Each connector exposes a PollMaxWaitSeconds config field and matching env var:

Connector Env var Default
DigiCert CERTCTL_DIGICERT_POLL_MAX_WAIT_SECONDS 600 (10m)
Sectigo CERTCTL_SECTIGO_POLL_MAX_WAIT_SECONDS 600 (10m)
Entrust CERTCTL_ENTRUST_POLL_MAX_WAIT_SECONDS 600 (10m)
GlobalSign CERTCTL_GLOBALSIGN_POLL_MAX_WAIT_SECONDS 600 (10m)

Tune up (e.g., 86400 = 24 hours) for Entrust approval-pending workflows where humans manually approve enrollments. Tune down (e.g., 60) for high-throughput environments that prefer to recycle the scheduler tick rather than block one renewal goroutine for minutes.

A value of 0 (or unset) falls back to the package default in internal/connector/issuer/asyncpoll.

Failure modes

Upstream returns 429 forever. The Poller respects the backoff (5s → 15s → 45s → 2m → 5m), so a sustained 429 stream burns through the full PollMaxWait budget with at most 7-8 attempts (instead of ~600 attempts at 1/sec). After PollMaxWait expires, GetOrderStatus returns StillPending; the scheduler re-enqueues for the next tick. The total request volume against the upstream is bounded by tick interval / minimum backoff — typically 1-2 requests per minute even under heavy load.

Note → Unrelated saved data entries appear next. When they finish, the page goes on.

Computed values

HSE06+D3(BJ) predicts that Ga2SeS (R3m) (-0.5% uniaxial strain along [1-100]) has a calculated band gap of 1.84 eV.
PET-MAD-S 1.6 (machine-learned potential) gives ordered Ga0.2Al0.8As (I-4, no. 82) a volume of 22.9 Å³/atom.
SevenNet-0 (machine-learned potential) predicts that Mn2Fe2HfZrSi4 (C222, no. 21) ([010], [001] shear strain component = +5.4%) (remark: doubtful: it relaxed to a cell whose proportions differ from the given one's by over 8%) has a lowest optical phonon at the zone centre (negative if imaginary) of 61.41 cm⁻¹.
optPBE-vdW gives MgPtCuSn (F-43m, no. 216) a density of states within about 0.2 eV of the Fermi level of 0.283 states/eV per atom, a mean Fermi velocity of 9.767 10⁵ m/s, an elastic constant C11 of 99.17 GPa, an elastic constant C12 of 100.6 GPa and an elastic constant C44 of 47.76 GPa.
r2SCAN gives NaLaScNbO6 (R3, no. 146) a calculated band gap of 4.39 eV.
r2SCAN predicts that RuGe2 (C2/m, no. 12) (under uniaxial strain of +0.5% in the [100] direction) has a volume of 15.6 Å³/atom.
PBEsol predicts that Y3Sc3RhSi2 (P-62m, no. 189) has a volume of 21.8 Å³/atom.
PBEsol predicts that B2NP (P-4m2) (+1% biaxial strain in the (001) plane) has a lowest optical phonon at the zone centre (negative if imaginary) of 400.2 cm⁻¹, a mean lattice thermal conductivity at 300 K of 94.34 W/(m K), a lattice thermal conductivity across the c axis at 300 K of 95.10 W/(m K), a lattice thermal conductivity along the c axis at 300 K of 92.82 W/(m K) and a mean lattice thermal conductivity at 300 K with a single isotope of each element of 99.61 W/(m K).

Calculated properties

formula & symmetry & system & method & remark & result \\
\hline
Ge$_5$N$_{10}$O$_6$Re$_4$Zn$_3$ & Cm & (20$\bar{1}$) surface plane & DFT-r2SCAN & may be polar & γ$_{surf}$ 1.76 J m⁻² \\
Ti2Ge2SbTe & P4/nmm & - & DFT-r2SCAN & - & shear modulus G 44 GPa; E 102 GPa \\
Cs$_2$HgS$_4$Sn & P2$_1$/c & (11$\bar{1}$) surface plane & r²SCAN+rVV10 & - & H$_2$O adsorption energy with the functional used in this calculation -0.69 eV \\
RbK2Sc9Te12 & P-31m & - & r²SCAN+rVV10 & - & shear modulus G 26 GPa; E 65 GPa \\
Fe$_3$Hg & P4$_2$/mcm & - & DFT-r2SCAN & - & net spin moment 2.10 μ_B/atom \\
Al$_8$Ni$_6$Pt$_4$TiZn & P4mm & (1110) surface plane & DFT-r2SCAN & on the TiNi4Pt2ZnAl4 side of (1 1 10), C next to Ti, H to Pt & r2SCAN final-state (FS) energy of CH$_4$ split into neighbouring adsorbates 0.14 eV \\
Ge$_2$NaPd$_3$ & Imma & - & DFT-r2SCAN & - & volumetric mass density 7.65 g/cm^3; energy above the convex hull of competing phases -26 meV atom⁻¹; cohesive energy per atom 4.03 eV per atom; density of states at the Fermi level 0.20 per eV per atom \\
KN$_4$O$_2$Zr$_5$ & R$\bar{3}$m & - & DFT-r2SCAN & - & volume per atom 12.8 Å³ per atom \\
CsHf8Zr4N16 & R-3m & - & DFT-PBEsol & - & formation enthalpy -1.60 eV per atom \\
Cl$_2$Lu & P6$_3$/mmc & (0001) surface plane & r²SCAN+D4 & - & VBM depth below vacuum 4.40 eV \\
alpha-ClIn & - & - & r²SCAN+rVV10 & - & bulk elastic modulus 20 GPa \\
La$_4$O$_{28}$Rb$_4$ReSbTa$_6$ & P1 & (001) surface plane & DFT-r2SCAN & - & γ$_{surf}$ 0.28 J m⁻² \\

DFT results

* SnGe3Se2Te2 in Pm, neutral Ge vacancy (site 1 of 3), 32-atom cell, from the pure elements: DFT (r2SCAN) formation energy 0.38 eV
* RuMnAs in P6̄2m: DFT (LDA) (remark: doubtful: it includes the strain energy of another functional's geometry) formation energy 0.01 eV per atom
* GaIrLi₂(110) surface in F4̄3m, 8.4 Å slab: DFT-PBEsol calculated band gap 0.00 eV
* Ni₄SiGe₃ in P2₁/m: DFT (r2SCAN) volume 12.9 Å³ per atom
* Si2SnGe in P-4m2: DFT (r2SCAN) bulk modulus 73 GPa
* Ag(111) surface, 7.2 Å slab: DFT (LDA) work function 4.98 eV; vs measured: work function 4.6 eV (fcc, (111) face, 300 K, UPS secondary electron cutoff)
* Hg₂SeTe(110) surface in Pmc2₁, 3.9 Å slab: DFT-PBEsol ionization energy 5.16 eV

Sectigo collectNotReady sentinel. When the SCM status endpoint reports Issued but the cert collect endpoint isn't yet ready, the old code branched into a special "pending" return. Now that branch returns StillPending from the poll closure, so the cert collection rides the same backoff schedule.

Entrust approval-pending. The AWAITING_APPROVAL status maps to StillPending. With the default PollMaxWait=10m, the scheduler will re-enqueue once per tick if approval hasn't happened yet; with PollMaxWait=24h the same renewal goroutine waits the full approval window. Pick the latter when you have many approval-pending enrollments per tick.

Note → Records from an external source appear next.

Simulation summary

| Crystal | Space group | System | Functional | net magnetic moment μ [μB per atom] |
|---|---|---|---|---|
| intermetallic CrPd₄ | - | film with its surfaces parallel to the (001) planes, about 8 Å thick, with vanadium in place of the outermost chromium | HSE06 | 0.62 |
| tetragonal intermetallic Fe₅Pt₃Pd₂ (101) surface | No. 123 | d_slab = 10.6 Å | MGGAC | 1.80 |
| monoclinic potassium iron silver fluoride KFeAgF₆ (100) surface | No. 5 | d_slab = 11.8 Å | HSE06 | 0.44 |
| monoclinic intermetallic RuCoNi | No. 12 | - | LDA | 0.46 |
| monoclinic intermetallic Ta₅Fe | No. 12 | - | PBEsol | 0.02 |
| IrNi5 | Amm2 | (010) surface, 5.1 Å film | HSE06 | 1.00 |
| Heusler TmPd₂Sn (110) surface | - | d_slab = 4.7 Å | PBEsol | 0.32 |
| LaRuCo2 | R3m | - | HSE06 | 1.01 |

We ran MACE-MPA-0 (machine-learned potential) on a neutral S monovacancy (VS) (site 1 of 3) in tetragonal Ba₃Nb₂S₇ (I4/mmm) (vs. pure elements, 24 atoms/cell) and found that its defect formation enthalpy ΔHf is 1.82 eV.
We ran HSE06+D3(BJ) on trigonal In₈Te₃Se₄S (P3m1) and found that its calculated largest gap near EF is 0.830 eV and its calculated energy gap between occupied and unoccupied states is 0.830 eV.
When an Ag-on-Cu substitution (AgCu) in trigonal Ca₃Mg₂Cu₂As₄ (P-3m1) (1 of 6 replaced) is calculated with HSE06, the calculated largest gap near EF is 0.905 eV and the calculated energy gap between occupied and unoccupied states is 0.905 eV.
We ran HSE06 on a neutral Ti monovacancy (VTi) in tetragonal ZrTi₂TaGe₂ (P4mm) (supercell of 24 atoms) and found that its density of electronic states g(E) within roughly 0.4 eV on either side of the Fermi level is 0.538 states/eV per atom.
We ran HSE06@PBE on the (100) orthorhombic zirconium diselenide surface (Pca2₁) (d_slab = 10.0 Å) and found that its calculated band gap is 1.74 eV. As measured, bulk ZrSe2 (P-3m1) has a band gap of 1.2 eV.
We ran r2SCAN+rVV10 on tetragonal BaMnFeAs₂ (I-4m2) (remark: doubtful: it includes the strain energy of another functional's geometry) and found that its E_form is -0.69 eV per atom.
When a (100) surface slab of Hf₅In₂ (thickness ≈ 13 Å, indexed as {211} in the underlying cubic cell, Zr substituted for the outermost Hf) is calculated with HSEsol+SOC, the calculated band gap is 0.00 eV.
When a neutral Pt vacancy (site 5 of 5) in Y3Pt12Ga (P4/mmm) (32-atom cell, from the pure elements) is calculated with PET-OMat-S (machine-learned potential), the defect formation enthalpy ΔHf is 1.09 eV.
We ran r2SCAN on a Ta-on-Sr substitution (TaSr) in orthorhombic SrHgPb (Cmc2₁) (1 of 8 replaced) and found that its length of lattice vector a is 5.014 Å, its cell length b is 8.844 Å, its lattice parameter c is 8.198 Å, its average distance from the impurity site to the 14 nearest atoms is 3.603 Å and its change in average atomic volume is -0.773 %.
When a sheet of CdCl2 (R-3m) (3 layers) is calculated with LDA, the electron affinity (EA) is 4.72 eV.
We ran HSE06 on a neutral Te-on-Sc antisite (site 1 of 2) in Sc4C2SbTe (P-6m2) (32-atom cell) and found that its density of electronic states g(E) within roughly 0.4 eV on either side of the Fermi level is 0.287 states/eV per atom.
When a neutral Al vacancy (5-fold site) in LaAg2Al2 (P4/nmm) (40-atom cell, from the pure elements) is calculated with r2SCAN, the defect formation enthalpy ΔHf is 1.49 eV.
When orthorhombic Ca₂Ag₄Zn₃Al (C222) is calculated with r2SCAN, the length of lattice vector a is 5.911 Å, the cell length b is 5.937 Å and the lattice parameter c is 11.53 Å.
When a Pb-on-Cu substitution (PbCu) in L11 PtCu (1 of 16 replaced) is calculated with HSE06, the density of electronic states g(E) within roughly 0.4 eV on either side of the Fermi level is 0.351 states/eV per atom.
When tetragonal La₄Y₄Bi₃Sb (I4mm) is calculated with PBEsol, the volume is 31.1 A^3/atom.
We ran MACE-MPA-0 (machine-learned potential) on a Nb-on-Cr substitution (NbCr) in hexagonal chromium dinitride (P6₃/mmc) (1 of 18 replaced) and found that its ΔE_sub is -0.39 eV.
When a neutral C antisite on the N site (CN) in triclinic MnHgC₄N₄S₄ (P1) (vs. pure elements, 28 atoms/cell) is calculated with r2SCAN+rVV10 (remark: doubtful: it includes the strain energy of another functional's geometry), the defect formation enthalpy ΔHf is 3.37 eV.
We ran PBEsol on monoclinic W₂P₃ (C2/m) and found that its E_form is -0.46 eV per atom.
We ran PBEsol on the (11-20) rhombohedral NiCu₃Al surface (R3m) (d_slab = 9.1 Å) (remark: doubtful) and found that its spin polarisation in the vicinity of the Fermi level is -17.59 %.
We ran r2SCAN+rVV10 on Ru4RhNi (P3m1) (remark: doubtful: it includes the strain energy of another functional's geometry) and found that its E_form is 0.07 eV per atom.
We ran HSE06 on a Ge-on-In substitution (GeIn) (next to 2 Ir) in orthorhombic BaIrIn₄ (Pmma) (1 of 16 replaced) and found that its density of electronic states g(E) within roughly 0.4 eV on either side of the Fermi level is 0.240 states/eV per atom.
We ran PBEsol on a (101) surface slab of La₃Ta₂N₆ (around 12 angstroms thick, outermost tantalum swapped out for vanadium) and found that its work function is 2.97 eV.
When rhombohedral MnFe (R-3m) is calculated with MS1 (remark: doubtful: the cells may be in different spin or electronic states, so their differences needn't come from the stated change), the density of electronic states g(E) within roughly 0.2 eV on either side of the Fermi level is 0.729 states/eV per atom, the spin polarisation in the vicinity of the Fermi level is -5.71 % and the highest spin moment of any atom is 1.054 μ_B.
When a Fe-on-Zn substitution (FeZn) in ilmenite-type zinc metagermanate (R-3) (1 of 8 replaced) is calculated with r2SCAN+rVV10 (remark: doubtful: the run may have ended in a false, metastable or unconverged electronic or spin state), the total spin magnetic moment of the cell is 4.074 μ_B.
When YScVAsO8 (I-4m2) is calculated with mBEEF, the E_form is -2.91 eV per atom.
We ran PBEsol on a (0001) surface slab of Mn₃Co (around 8 angstroms thick, outermost cobalt swapped out for nickel) and found that its mean distance to the closest neighbouring atom is 2.302 Å, its geometric thickness (center to center of the outermost atoms) is 5.925 Å and its first-neighbor distance from a substitutional site to the film's host atoms is 2.437 Å.
When a neutral As-on-B antisite (site 1 of 5) in Ga3B5N4As4 (Cm) (32-atom cell, from the pure elements) is calculated with AM05 (remark: doubtful: it includes the strain energy of another functional's geometry), the defect formation enthalpy ΔHf is 3.70 eV.
We ran PBEsol on tetragonal Ni₉Al₂Si (P4/mmm) and found that its volume is 10.7 A^3/atom.
When a Pt-on-Pd substitution (PtPd) (site 2 of 4) in tetragonal Pd₉Ni₂Te (P4/mmm) (1 of 18 replaced) is calculated with HSE06, the total spin magnetic moment of the cell is 10.63 μ_B and the highest spin moment of any atom is 1.567 μ_B.
When tetragonal Mg₂Zn₂S₃Se (P4/mmm) is calculated with HSE06 (remark: doubtful), the calculated band gap is 0.42 eV.
We ran HSE06 on orthorhombic Sc₂Pd₂Ga (Immm) and found that its density of electronic states g(E) within roughly 0.2 eV on either side of the Fermi level is 0.456 states/eV per atom.
When a sheet of VSnPtS6 (Cm) (2 layers) is calculated with HSE06+D3(BJ) (remark: doubtful), the valence band maximum below the vacuum level is 6.50 eV.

Where the implementation lives

  • internal/connector/issuer/asyncpoll/asyncpoll.go — shared Poller with backoff math, jitter, deadline, and ctx-aware cancellation.
  • internal/connector/issuer/digicert/digicert.gopollOrderOnce + GetOrderStatus orchestrator.
  • internal/connector/issuer/sectigo/sectigo.gopollEnrollmentOnce + status-code permanence triage (isPermanentStatusError).
  • internal/connector/issuer/entrust/entrust.gopollEnrollmentOnce + approval-pending mapping.
  • internal/connector/issuer/globalsign/globalsign.gopollCertificateOnce (serial-number tracking).
  • internal/connector/issuer/asyncpoll/asyncpoll_test.go — 11 unit tests covering happy path, transient-then-success, Failed termination, MaxWait timeout, last-error wrap, ctx cancel, multiplicative backoff, jitter bounds, defaults.

Audit blocker reference

cowork/issuer-coverage-audit-2026-05-01/RESULTS.md, Top-10 fix #5 (Part 1.5 finding #4: "No polling backoff for async CAs").